Mixtures with censoring?

In experiments on human cognition using reaction time (RT) as an outcome measure, we often have a procedure-enforced censoring of observations such that the experiment interrupts data collection if a given response is taking longer than, say, 1s, yielding an NA as data for that instance. (There’s also an implied lower bound at zero, but where RTs are usually skewed anyway, models often use log-normal error or a more elaborate latent process like Wiener diffusion that yields a similarly skewed distribution of error.)

So we might use a right-censored model along the lines of the following (adapted from the manual v2.16, pg 188):

data {
    int<lower=0> N_obs;
    int<lower=0> N_cens;
    real y_obs[N_obs]; 
    real<lower=max(y_obs)> U;
}
parameters {
    real mu;
    real<lower=0> sigma;
}
model {
    y_obs ~ lognormal(mu, sigma);
    target += N_cens * lognormal_lccdf(U | mu, sigma);
}

In these experiments we also observe varying degrees of “contamination” responses, reflecting usually either fast guessing or slow responses after a brief inattentive period. There are more complicated models of these contamination sources that become identified with lots of data, but a useful first approximation to merely “deal with” them in cases of more moderate amounts of data is to model responses as a mixture with some proportion, p, of log-normally distributed “non-contamination” responses and 1-p proportion uniformly distributed “contamination” responses.

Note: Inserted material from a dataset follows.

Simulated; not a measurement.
{"film": "amorphous In–Ga–Zn oxide (In:Ga:Zn = 1:4:1)", "defect": "two H in an oxygen vacancy", "method": "Plane-wave PAW DFT in VASP 6.6.1, with the potentials In_d, Ga_d_GW, Zn, O and H, at 450 eV, in a periodic amorphous cell of about 72 metal atoms, made self-consistent at the one k-point (¼, ¼, ¼). Each run begins with a rough one in PBEsol, which in a charged cell gives a BRMIX warning, as it starts from neutral atoms. Every run is a single point at a structure that r²SCAN relaxed in our DFT code, in a cell that a learned potential had quenched. A defect's structure is a minimum from a search about one site. It needn't be the lowest there, nor its charge the stable one. The cell has one defect for about 100 O, and a uniform background cancels any charge. Its O are matched to the perfect film's by the least movement, which also names any vacant site, and a distance from the defect is from the nearest of that site and its H. r²SCAN and LAK are meta-GGAs, and HSE06 is a screened hybrid. A hyperfine coupling, as ESR or ENDOR sees it, is between the cell's one unpaired electron and a nucleus, with the atoms at rest, scalar relativity and no spin–orbit coupling. It has an isotropic (Fermi contact) part and a dipolar one, and its principal values include both. The core's polarisation is included for O, and left out for the metals. The nuclear g-factors are 5.586 for ¹H, −0.758 for ¹⁷O, 1.231 for ¹¹⁵In, 1.344 for ⁶⁹Ga and 0.350 for ⁶⁷Zn, from PySCF's table. An atom's spin is that within its own sphere, so the atoms' spins add up to less than one, and H's small sphere holds only about 37% of a neutral H atom's. The spread is the share of the atoms over which the spin lies, by the participation ratio of their spins' sizes. The pattern's standard deviation is that in field of all the ESR lines together, resolved splittings included, from the couplings of all the cell's In, Ga and H, taken as those isotopes, over all directions, at a g of 2 and in a much greater field. It isn't one line's width, and where one nucleus gives most of it, ESR would see separate lines. In, Ga and Zn count as bonded to O within 2.65, 2.35 and 2.5 Å, and to H within 2.45, 2.2 and 2.25, and H to O within 1.3.", "film's_making": "The film is modelled by 8 cubic, periodic and stoichiometric cells of 174 atoms, with no surface and no hydrogen of their own. A learned potential cooled each from a melt, at 10 K/ps from 1,900 to 700 K, at no pressure. r²SCAN relaxed the cells to zero pressure, though a cube keeps a shear stress of about 1 GPa, and aged them: it put a vacancy (neutral, and +2) or a proton at each O, or a hydride beside each metal atom, relaxed, undid that and relaxed again, and kept any form that was over 0.04 eV lower with no O–O or metal–metal bond. A wider search can still find lower ones. A sputtered or ALD film isn't made so, and its structure may differ.", "known_errors": "Such a form is almost never the stable one, and many sites have none. Of our first 600, 99% lay over the mean of the two neighbouring charges in HSE06, and a neutral H atom by 1.7 to 3.0 eV. In eight small radicals in r²SCAN, each element's largest principal values were on average within 3% of those of PySCF with all electrons. In another, whose spin lies in a p orbital of O, r²SCAN's isotropic part there was 50% too large, and HSE06's 4%. At a Zn with spin in its d shell, the core's term that is left out can exceed the isotropic coupling. In six defects' cells in r²SCAN, four k-points moved the largest isotropic coupling by at most 3%, though in three the gap closed, so a larger cell, which wasn't tried, might not hold the electron so. LAK's and HSE06's values are at r²SCAN's structure, and would differ at their own. No second code has repeated a film.", "lab_check": "Against the largest principal values at ten nuclei, of interstitial Zn in ZnSe, H in CaF₂, muonium in MgO and the radicals ZnH, GaO and InO, HSE06's median miss was 5%, with eight within 30%, which passes our bars of 15% and three quarters. r²SCAN's was 5%, and LAK's 6%. But the only Ga and In among them, in GaO and InO, were 46 and 68% too small in HSE06, 30 and 44% in r²SCAN, and 10 and 12% in LAK. We found no measured coupling of a vacancy, or in a film.", "series": "Hyperfine couplings: pairs of H in oxygen vacancies in amorphous In–Ga–Zn oxide (In:Ga:Zn = 1:4:1)", "cell": {"name": "cell 5, site 133", "atoms_with_no_defect": "In12 Ga48 Zn12 O102", "side_Å": 12.86, "film's_density_g/cm³": 5.53}, "charge": "+1", "hydrogen_is": "two H on metals", "metals_about_the_vacant_site_in_the_perfect_film": "Ga3Zn", "atoms_within_4_Å_of_the_defect_or_described_below,_by_their_numbers_in_this_cell,_xyz_in_Å": "the vacant site: -0.29 -0.25 -0.26; H 173: 0.00 0.00 0.00; H 174: -1.14 -1.80 -0.71; Ga 59: 1.15 0.33 -1.09; Zn 60: -1.13 -1.31 -2.40; Ga 55: -0.33 -0.40 1.73; O 165: -0.86 -3.27 -2.49; O 159: -2.25 -0.68 1.00; O 92: -0.20 -3.36 0.78; Ga 29: -2.53 0.62 -0.29; O 122: -2.04 0.31 -2.04; O 163: -0.09 1.37 2.25; O 124: -1.54 2.20 -0.03; O 171: 0.81 -0.57 -2.70; O 84: 1.28 -1.33 1.96; Zn 70: 0.44 -3.97 -0.94; O 169: 2.49 -0.94 -0.81; O 104: -2.88 -3.95 -0.36; O 81: 1.46 2.10 -1.12; Ga 48: -2.83 -3.64 -2.19; Ga 35: -1.58 -4.56 0.85; Ga 51: 2.80 -1.51 0.95; O 134: -3.16 -2.15 -3.37; Ga 22: -3.33 -2.01 1.86; Ga 46: -0.70 2.98 1.45; O 111: -0.98 -1.25 3.25; O 100: -4.73 -0.62 -1.24; Ga 20: 2.15 -1.96 -2.68; O 98: -2.65 -3.72 2.26; Zn 66: 0.20 -2.90 2.73; O 106: -0.94 -1.28 -4.52; O 107: 2.07 -3.67 -1.85; Ga 14: -0.34 -3.04 -4.32; O 116: -0.64 -5.71 -0.66; O 156: 3.82 1.16 0.07", "about_this_form": ["This form is a minimum in r²SCAN, but not in HSE06. Relaxing it in HSE06 in our DFT code led to another structure, with a move of 2.5 Å and a formation energy about 2.9 eV lower, whose highest electron lies in the conduction band. All values here, HSE06's included, are at r²SCAN's structure."], "electrons": "one fewer than O²⁻, OH⁻, H⁻ and H₂ need, as with a neutral H atom or a hole on O", "energy_over_the_mean_of_the_two_neighbouring_charges'_forms_in_HSE06_in_dft,_which_is_positive_if_this_form_is_never_the_stable_one_eV": 2.24, "spin's_spread": {"r²SCAN": 0.028, "LAK": 0.028, "HSE06": 0.025}, "atom_with_the_most_spin_in_its_sphere": {"r²SCAN": "H 174", "LAK": "H 174", "HSE06": "H 174"}, "nuclei,_which_are_any_H_and_the_atoms_with_the_most_spin_or_contact_density": [{"nucleus": "¹H of atom 174", "neighbours_(and_how_many_O_each_metal_has)": "Zn at 1.77 Å (5 O); nearest O at 2.33 and 2.33 Å; H at 2.25 Å", "spin_in_s,_p_and_d": {"r²SCAN": "0.277 0.001 0.000", "LAK": "0.278 0.001 0.000", "HSE06": "0.293 0.001 0.000"}, "isotropic_coupling_MHz": {"r²SCAN": 1065, "LAK": 1064, "HSE06": 1109}, "principal_values_MHz": {"r²SCAN": [1062, 1066, 1067], "LAK": [1061, 1065, 1066], "HSE06": [1105, 1110, 1111]}}, {"nucleus": "¹H of atom 173", "neighbours_(and_how_many_O_each_metal_has)": "Ga at 1.62 Å (3 O), Ga at 1.81 Å (4 O); nearest O at 2.55 and 2.64 Å; H at 2.25 Å", "spin_in_s,_p_and_d": {"r²SCAN": "0.007 0.000 0.000", "LAK": "0.007 0.000 0.000", "HSE06": "0.007 0.000 0.000"}, "isotropic_coupling_MHz": {"r²SCAN": 27.4, "LAK": 26.2, "HSE06": 25.9}, "principal_values_MHz": {"r²SCAN": [22.9, 23.8, 35.3], "LAK": [21.8, 22.7, 34.0], "HSE06": [21.1, 22.0, 34.6]}}, {"nucleus": "¹⁷O of atom 165", "neighbours_(and_how_many_O_each_metal_has)": "Ga at 1.91 Å (4 O), Zn at 1.99 Å (5 O), Ga at 2.02 Å (5 O), Zn at 2.14 Å (4 O)", "from_the_defect_Å": 2.33, "in_the_perfect_film": "Ga at 1.93 Å (4 O), Zn at 1.94 Å (5 O), Ga at 2.01 Å (5 O), Zn at 2.15 Å (4 O)", "moved_from_there_Å": 0.25, "spin_in_s,_p_and_d": {"r²SCAN": "0.006 0.103 0.000", "LAK": "0.006 0.107 0.000", "HSE06": "0.007 0.100 0.000"}, "isotropic_coupling_MHz": {"r²SCAN": -53.6, "LAK": -57.6, "HSE06": -51.6}, "principal_values_MHz": {"r²SCAN": [-33.4, -33.6, -93.9], "LAK": [-37.9, -38.0, -96.8], "HSE06": [-31.7, -31.9, -91.1]}}, {"nucleus": "⁶⁷Zn of atom 60", "neighbours": "O at 1.88, 1.99, 2.10, 2.12 and 2.39 Å; H at 1.77 Å; nearest metal Ga at 2.70 Å", "from_the_defect_Å": 1.77, "in_the_perfect_film": "O at 1.89, 1.94, 2.04, 2.20 and 2.34 Å; nearest metal Ga at 2.76 Å", "moved_from_there_Å": 0.35, "spin_in_s,_p_and_d": {"r²SCAN": "-0.007 0.020 0.082", "LAK": "-0.008 0.018 0.087", "HSE06": "-0.004 0.024 0.070"}, "isotropic_coupling_MHz": {"r²SCAN": -36.7, "LAK": -42.7, "HSE06": -26.9}, "principal_values_MHz": {"r²SCAN": [-15.1, -36.5, -58.4], "LAK": [-20.6, -42.3, -65.3], "HSE06": [-5.5, -28.6, -46.6]}}, {"nucleus": "¹⁷O of atom 92", "neighbours_(and_how_many_O_each_metal_has)": "Ga at 1.83 Å (5 O), Zn at 1.94 Å (4 O), Zn at 2.04 Å (5 O)", "from_the_defect_Å": 2.35, "in_the_perfect_film": "Ga at 1.82 Å (5 O), Zn at 1.92 Å (4 O), Zn at 2.03 Å (5 O)", "moved_from_there_Å": 0.08, "spin_in_s,_p_and_d": {"r²SCAN": "0.004 0.063 0.000", "LAK": "0.004 0.069 0.000", "HSE06": "0.003 0.056 0.000"}, "isotropic_coupling_MHz": {"r²SCAN": -28.4, "LAK": -32.9, "HSE06": -25.3}, "principal_values_MHz": {"r²SCAN": [-15.8, -16.0, -53.3], "LAK": [-20.0, -20.2, -58.6], "HSE06": [-14.2, -14.3, -47.6]}}, {"nucleus": "⁶⁹Ga of atom 59", "neighbours": "O at 1.81, 1.86 and 1.87 Å; H at 1.62 Å; nearest metal Ga at 2.95 Å", "from_the_defect_Å": 1.62, "in_the_perfect_film": "O at 1.80, 1.85, 1.86 and 1.89 Å; nearest metal Zn at 2.82 Å", "moved_from_there_Å": 0.06, "spin_in_s,_p_and_d": {"r²SCAN": "0.001 0.003 0.001", "LAK": "0.001 0.003 0.001", "HSE06": "0.001 0.003 0.001"}, "isotropic_coupling_MHz": {"r²SCAN": 24.1, "LAK": 22.7, "HSE06": 23.9}, "principal_values_MHz": {"r²SCAN": [21.7, 22.4, 28.2], "LAK": [20.4, 21.0, 26.7], "HSE06": [21.4, 22.1, 28.1]}}, {"nucleus": "⁶⁷Zn of atom 70", "neighbours": "O at 1.89, 1.94, 2.07 and 2.14 Å; nearest metal Ga at 2.76 Å", "from_the_defect_Å": 2.69, "in_the_perfect_film": "O at 1.89, 1.92, 2.10 and 2.15 Å; nearest metal Ga at 2.76 Å", "moved_from_there_Å": 0.11, "spin_in_s,_p_and_d": {"r²SCAN": "-0.002 -0.002 0.001", "LAK": "-0.002 -0.002 0.000", "HSE06": "-0.001 -0.002 0.000"}, "isotropic_coupling_MHz": {"r²SCAN": -6.3, "LAK": -6.8, "HSE06": -6.0}, "principal_values_MHz": {"r²SCAN": [-6.0, -6.4, -6.5], "LAK": [-6.5, -7.0, -7.1], "HSE06": [-5.8, -6.1, -6.2]}}, {"nucleus": "⁶⁹Ga of atom 29", "neighbours": "O at 1.85, 1.85, 1.88 and 1.88 Å; nearest metal Ga at 3.02 Å", "from_the_defect_Å": 2.41, "in_the_perfect_film": "O at 1.87, 1.88, 1.89, 1.99 and 2.13 Å; nearest metal Zn at 2.91 Å", "moved_from_there_Å": 0.26, "spin_in_s,_p_and_d": {"r²SCAN": "-0.001 -0.002 0.000", "LAK": "-0.001 -0.002 0.000", "HSE06": "-0.001 -0.002 -0.001"}, "isotropic_coupling_MHz": {"r²SCAN": -16.2, "LAK": -19.2, "HSE06": -16.0}, "principal_values_MHz": {"r²SCAN": [-15.7, -16.3, -16.5], "LAK": [-18.6, -19.3, -19.7], "HSE06": [-15.4, -16.1, -16.3]}}], "ESR_pattern's_standard_deviation_mT": {"whole": {"r²SCAN": 19.1, "LAK": 19.1, "HSE06": 19.9}, "without_the_nucleus_that_adds_most": {"r²SCAN": 1.8, "LAK": 1.9, "HSE06": 1.6}}, "run_times": ["r²SCAN single point with spin, and hyperfine couplings, in VASP (175 atoms): 2,718 s on 16 vCPUs (AMD EPYC).", "LAK single point with spin, and hyperfine couplings, in VASP (175 atoms): 2,457 s on 16 vCPUs (Intel Xeon).", "HSE06 single point with spin, and hyperfine couplings, in VASP (175 atoms): 3,553 s on 32 vCPUs (Intel Xeon)."]}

In this case, would the following be the appropriate expression of the mixture with censoring?

data {
    int<lower=0> N_obs;
    int<lower=0> N_cens;
    real y_obs[N_obs]; 
    real<lower=max(y_obs)> U; 
}
transformed_data{
    real uniflpdf;
    uniflpdf = uniform_lpdf(0|0,U); // lpdf of the contaminations (data-invariant)
}
parameters {
    real mu;
    real<lower=0> sigma;
    real<lower=0,upper=1> mix_prop ;
}
model {
    target += log_sum_exp(
          log(mix_prop) + lognormal_lpdf( y_obs | mu , sigma)
        , log1m(mix_prop) + uniflpdf
    ) ;
    target += N_cens * lognormal_lccdf(U | mu, sigma);
}
1 Like

You can just use

target += log_mix(mix_prop, lognormal_lpdf(y_obs | mu , sigma), uniflpdf);

and the declare-define lets you do

real uniflpdf = uniform_lpdf(0 | 0, U);

Otherwise, the model looks OK.

1 Like

Thanks!

Apologies for reviving a very old topic @mike-lawrence , but I’m currently working on closely related modelling approaches, and I’d like to discuss one aspect of your code to make sure I’m not missing something.

You modelled the censored observations as follows:

target += N_cens * lognormal_lccdf(U | mu, sigma);

However, should this not be adjusted for the probability mix_prop that the log-normal process is actually triggered? Perhaps something like the following?

target += N_cens * (log(mix_prop) + lognormal_lccdf(U | mu, sigma));